Guild Wars conducts system tests while you’re playing the game to verify that your computer is operating properly. When Guild Wars runs, it continually tests your computer by performing a set of common mathematical operations, such as addition and multiplication, and then checks the results against a table of correct answers. When the game detects an incorrect answer, that answer may reveal a problem with your computer's processor or memory.

Great, thanks for the advice. I'll see of our can find a good deal on it.

groan wrote:

Great, thanks for the advice. I'll see of our can find a good deal on it.

Someone's been hanging out with kexx it seems.

MrDeVil, that sounds like a loose heatsink on your CPU, at least for the heat problems. The CPU fan not speeding up might be because you've got it plugged into the wrong port, maybe, or you may have not have the port configured for temp-related speed adjustments. ASUS, for instance, calls this "Q-Fan", and you have to specifically enable it on a port for it to change the speeds.

Could also be a dying fan, but I'd check the heatsink seating before anything else. 2200RPM should be just fine to keep it cool.

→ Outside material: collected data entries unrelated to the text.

| Schottky set | 3 × Ag vacancy, 36 × Au vacancy, 3 × Hg vacancy, 4 × Na vacancy, 2 × Tl vacancy, 12 × Zn vacancy | 3 × (0.45) + 36 × (0.32) + 3 × (0.30) + 4 × (0.91) + 2 × (0.22) + 12 × (0.91), with 60 atoms returned to the crystal at −0.156 each | 19.35 ± 3.22 | 0.32 |
| Zn–Hg exchange | Zn-on-Hg antisite, Hg-on-Zn antisite | (−0.22) + (0.93) | 0.72 ± 0.01 | 0.36 |
| Na–Zn exchange | Na-on-Zn antisite, Zn-on-Na antisite | (0.09) + (0.65) | 0.74 ± 0.01 | 0.37 |
| Tl–Zn exchange | Tl-on-Zn antisite, Zn-on-Tl antisite | (1.27) + (−0.34) | 0.93 ± 0.05 | 0.46 |
| Zn Frenkel pair | Zn vacancy, Zn interstitial | (0.91) + (1.38) | 2.29 ± 0.02 | 1.14 |
| Au Frenkel pair | Au vacancy, Au interstitial | (0.32) + (2.01) | 2.33 ± 0.03 | 1.17 |
| Ag Frenkel pair | Ag vacancy, Ag interstitial | (0.45) + (2.16) | 2.61 ± 0.04 | 1.30 |
| Hg Frenkel pair | Hg vacancy, Hg interstitial | (0.30) + (2.34) | 2.65 ± 0.05 | 1.32 |
| Na Frenkel pair | Na vacancy, Na interstitial | (0.91) + (1.97) | 2.89 ± 0.05 | 1.44 |
| Tl Frenkel pair | Tl vacancy, Tl interstitial | (0.22) + (2.72) | 2.93 ± 0.11 | 1.47 |

### Limits

The supercell has 60 atoms, and no larger one was tried. Each kind was calculated on one site, from one start. Clusters and impurities are left out, so the cheapest defect is only that among defects of single atoms. In 1 of the states that count the energy had nearly stopped falling, but a force of over 0.1 eV/Å was left. The error bars cover the k-points, and the unfinished relaxation, and leave out the cell's size, the functional and any lower minimum that no start found. Only one of the polymorph's orderings was used, and it stands for orderings with 83% of the weight at 300 K.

Sorry for being a filthy skimmer but I want to ask for a brief guesstimation.

I'm intrigued, listening to the Giant Bomb gang, about possibly adding a TV to my home entertainment area as a gaming machine. I'm an all Mac house currently and nothing I have is powerful enough for modern games. I haven't had a PC at all for 2 years. Haven't had a Windows PC for gaming for over 12. So I have no clue what it would roughly cost to put together a quiet gaming PC that could connect to my HDTV and handle current games on theater easily.

My thinking is replacing playing Battlefield and games like that that I play on the 360 with a PC instead. Any ballparks? Anyone done this recently?